Reforming Dies
I will get a somewhat better response in GD, then Reloading, so I wanted to ask a question here. I want to purchase reforming dies for this 256. Mike was kind enough to send me the reloading dies, but I also need to buy reforming dies to go from 357 to 256. Question is how many dies are in this set??? I see some that are three die sets, but most are single die sets. Everywhere I looked, the had one die listed. Then last night I was reading the description of the die, and it said, Most people that buy die number one, will need die number two. Then there was another die that is a case trimming die??? Is that necessary, or can I just use my RCBS case trimmer ??? I understand the process of reforming the case, But how many dies does it take exactly??? I really appreciate any help. This is my first time reforming brass with dies. Oakie
Comments
I vote for the trim die. I believe you will have almost a half inch to trim and while a case trimmer certainly can do that it will be pretty slow by comparison. Bob
"certainly can do that it will be pretty slow by comparison".....THE 1ST THING I DID WHEN I GOT A 'CASE TRIMMER' WAS MAKE AN ADOPTER FOR MY BATTERY DRILL.........ZIP & DONE. As to the forming dies; going from .357 to .257 is a bunch so at least a 2 die set, you could try the dies you have and go in 'steps' (a litle at a time).

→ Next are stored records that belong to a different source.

According to DFT (PBEsol), spinel germanium nitride has a mean atomic volume of 10.0 Å^3/atom.
At the PBEsol+D3(BJ) level, cubic lanthanum aluminate ((001) biaxial strain, ε = -2%) shows a mean atomic volume of 10.3 Å^3/atom. When unstrained LaAlO3 (Pm-3m) is measured, the volume is 11.08 Å³/atom (diffraction).
At the r2SCAN+D3(BJ) level, KHBr2 in R-3m shows a mean atomic volume of 35.0 Å^3/atom.
At the r2SCAN meta-GGA level, TaW₂Ti₄Cr₂ in C2/m, #12 shows a mean atomic volume of 15.4 Å^3/atom.
At the rVV10 level, CH₃F₂NOS in P1̄, #2 ((100) biaxial strain, ε = +2%) shows a mean atomic volume of 11.4 Å^3/atom.
According to PET-MAD-S 1.6+D3(BJ) (machine-learned potential), C8H16N2O8S2 in P-1 has a mean atomic volume of 8.9 Å^3/atom. When it is measured, the volume is 9.32 Å³/atom (295 K, diffraction).
At the MACE-MPA-0+D3(BJ) (machine-learned potential) level, Ga7AlTe3Se5 in P3m1 shows a mean atomic volume of 26.4 Å^3/atom.
At the r2SCAN meta-GGA level, C4H12I4N2 in P-1 (at 3 GPa) shows a mean atomic volume of 12.7 Å^3/atom. Experiment gives C4H12I4N2 (P-1) at ambient pressure a volume of 14.74 Å³/atom (295 K, diffraction).
According to r2SCAN meta-GGA, Fe₃Ge in Pm3̄m, #221 (+2% uniaxial strain parallel to [001]) (remark: doubtful) has a mean atomic volume of 12.5 Å^3/atom. Experiment gives unstrained Fe3Ge (P63/mmc) a volume of 12.21 Å³/atom (diffraction).
At the r2SCAN meta-GGA level, U2NiZnSn2 in P-6m2 (remark: doubtful) shows a mean atomic volume of 20.2 Å^3/atom.
According to DFT (PBEsol), Mg₃Cu₃As₄ in P4̄3m, #215 has a mean atomic volume of 19.6 Å^3/atom.
According to HSE06 hybrid DFT, BaSr₂Hg₄ in Immm, #71 has a mean atomic volume of 33.9 Å^3/atom.
At the r2SCAN meta-GGA level, ordered SnS₀.₂Se₀.₆Te₀.₂ in I4mm, #107 (under 1.5 GPa pressure) shows a mean atomic volume of 27.3 Å^3/atom.
According to DFT (PBEsol), Au3Cu in Imm2 has a mean atomic volume of 15.8 Å^3/atom. Measurements on Au3Cu (Pm-3m) find a volume of 15.58 Å³/atom (diffraction).
According to BEEF-vdW, IrNiSi in P4/nmm (at 3 GPa) has a mean atomic volume of 12.5 Å^3/atom.
According to r2SCAN meta-GGA, Ru₃Pt₂Ni in C2/m, #12 has a mean atomic volume of 13.7 Å^3/atom.
At the r2SCAN meta-GGA level, Hf₆SnBi₂ in P6̄2m, #189 (ordered, space group P6̄2m, 50% unlike pairs) shows a mean atomic volume of 22.8 Å^3/atom.
At the r2SCAN meta-GGA level, IrCo₅Ag₂ in Amm2, #38 (+0.5% uniaxial strain parallel to [001]) shows a mean atomic volume of 13.1 Å^3/atom.
At the DFT (PBEsol) level, Al₄SiO₈ in C2/m, #12 ((001) biaxial strain, ε = -2.4%) shows a mean atomic volume of 9.3 Å^3/atom.
According to SevenNet-0 (machine-learned potential), YLaAl₄ in F4̄3m, #216 has a mean atomic volume of 21.5 Å^3/atom.
At the LAK level, cinnabar-type mercury telluride shows a mean atomic volume of 38.5 Å^3/atom. Measurements on HgTe (F-43m) find a volume of 33.50 Å³/atom (diffraction).
At the PET-OMat-S (machine-learned potential) level, Rb₃RhO₄ in I4/mmm, #139 shows a mean atomic volume of 20.9 Å^3/atom.
At the DFT (PBEsol) level, Mg5Ag6Cd in Immm shows a mean atomic volume of 17.7 Å^3/atom.
According to PET-MAD-S 1.6 (machine-learned potential), Ag₄CuCl₅ in R3m, #160 ((0001) biaxial strain, ε = +0.8%) has a mean atomic volume of 24.8 Å^3/atom.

Several steps is much better. Trying it in one pass is liable to crush an unacceptable number.
In my wildcatting days, I formed a boxcar of cases. The one where a trim die was most helpful was .30-30 to .30 Herrett. I used a powered case trimmer to shorten .41 Maggies to .41 Special, but did tear the mouths of some when I got too forceful. Turning 9mm Para to 9 Makarov was easier, with only a millimeter of brass to trim. Turning 7-08 to .25 Souper only involved the regular sizing die and a good lube.

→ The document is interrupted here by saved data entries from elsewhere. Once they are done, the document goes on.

Within r²SCAN+rVV10, MgXe2 (P4/nmm) is found to have an absorption of a small sphere in water (400 to 700 nm) of 35 μm²/μm³ and an absorption of a small sphere in water (700 to 1350 nm) of 15 μm²/μm³. Within DFT-r2SCAN, Rb₄Y₃InO₈ (R-3m, rhombohedral) is found to have a volume of 16.7 Å³/atom.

| compound | symmetry | system | functional | remark | result |
|---|---|---|---|---|---|
| CuAu-ordered GaAlAs2 | P-4m2 | (100) surface | r2SCAN+rVV10 | - | semilocal ionization energy 5.37 eV; depth of the conduction band minimum below the vacuum level in semilocal DFT 3.90 eV |
| monoclinic YIn7Se20 | Cm | (10-1) facet | r2SCAN+rVV10 | perhaps lowered by a distortion | specific surface energy 0.2 J/m^2 |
DFT results

Crystal  Space group  Case  Functional  Surface formation energy [J/m2]
ordered Hf1.5Zr0.5Rh  P4/mmm  (110) facet, d_slab = 9.2 Å  PET-OMAD-S (machine-learned potential)  1.57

I did play with the .256 for a short time, but don't recall how or if I had to form cases. It was a loaner barrel for my Contender. (If memory serves, the owner sent me dies and cases with it.) It was an interesting if impractical round; too much for edible small game and not quite enough for anything else (except raccoons, Oakie!)

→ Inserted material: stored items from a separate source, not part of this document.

Simulation summary

Task: estimate the PBEsol on HSE06 geometries result for arsenic at the hafnium position in baddeleyite-type hafnium oxide (charge 0, spin 1/2, about C1 symmetry, nucleus: O with 3 Hf at 2.09 to 2.20 Å and 1 As at 2.40 Å, 2.4 Å from the atom with the most spin) (remark: this charge is never the stable one).
Answer: a_iso(¹⁷O) -20.5 MHz, anisotropic part b of the ¹⁷O hyperfine interaction (A∥ = a_iso + 2b) -9.11 MHz, oxygen-17 quadrupole coupling constant (QCC) -1.95 MHz and atomic spin population (Voronoi partitioning) 0.064 electrons

Q: What does PBEsol on HSE06 geometries give for the boron–tin complex (B_Si–Sn_Si) in alpha-quartz silica in P3221, No. 154 (charge 0, spin 1/2, about C1 symmetry, nucleus: O with 2 Si at 1.60 to 1.61 Å, 4.34 Å from the atom with the most spin)?
A: The a_iso(¹⁷O) is -0.31 MHz, the anisotropic part b of the ¹⁷O hyperfine interaction (A∥ = a_iso + 2b) is -5.18 MHz, the oxygen-17 quadrupole coupling constant (QCC) is -5.26 MHz and the atomic spin population (Voronoi partitioning) is 0.030 electrons.

Q: What does PBEsol on HSE06 geometries give for a vacancy of O next to interstitial H in α-Al2O3 in R-3c (charge 0, spin 1/2, about C1 symmetry, nucleus: O with 4 Al at 1.80 to 2.02 Å, 2.02 Å from the atom with the most spin) (remark: this charge is never the stable one)?
A: The a_iso(¹⁷O) is -130 MHz, the anisotropic part b of the ¹⁷O hyperfine interaction (A∥ = a_iso + 2b) is -10.2 MHz, the oxygen-17 quadrupole coupling constant (QCC) is 1.97 MHz and the atomic spin population (Voronoi partitioning) is 0.081 electrons.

I've messed around with the .256 in a Marlin 62 and a T/C Contender.
What worked for me, useing the trim die, Imperial sizing wax (Redding), start the case in, slowly about half way, pull the case out, take your fingers and re-smear the lube and then run the case in all the way.
No mater what you do, every once in awhile you will ruin a case.
Thank you everyone. I did the same as Mike. I made and adaptor for my cordless drill. I will spend the money and buy the case trimmer though. Like everyone has suggested, My father also said to move in small increments. I have plenty of imperial wax and case lube. When I get started, I will ask for more help if I run into a problem. Thanks again.
Trying to make a large caliber reduction in a single pass, as with a single die can result in a fair number rejects due to crimps forming. Some brands of brass can tolerate it fairly well, and others will not probably due to different brass thickness. You may also have to deal with apparently well-formed cases having the the brass at the case mouth too thick requiring reaming.
You probably already know this but annealing the cases after that much sizing would be a good thing. Easy to do and will keep you from splitting that newly formed brass. Bob
I make .357 Herret cases from a 30-30 case it was only one die and a hacksaw.
I just ordered a annealing machine . It should be here by next Wednesday. 285 bucks off Amazon. Pop said the same thing, so I purchased one. I will probably use it a couple of time and get rid of it. LOL
I neck down quite a few different calibers. I use a dremel tool and scratch off the old caliber head stamp before priming.
One of the things that I check is the diameter of the neck AFTER a bullet is seated even if the necks have been turned.
The max neck dimension thickness is listed in reloading manuals.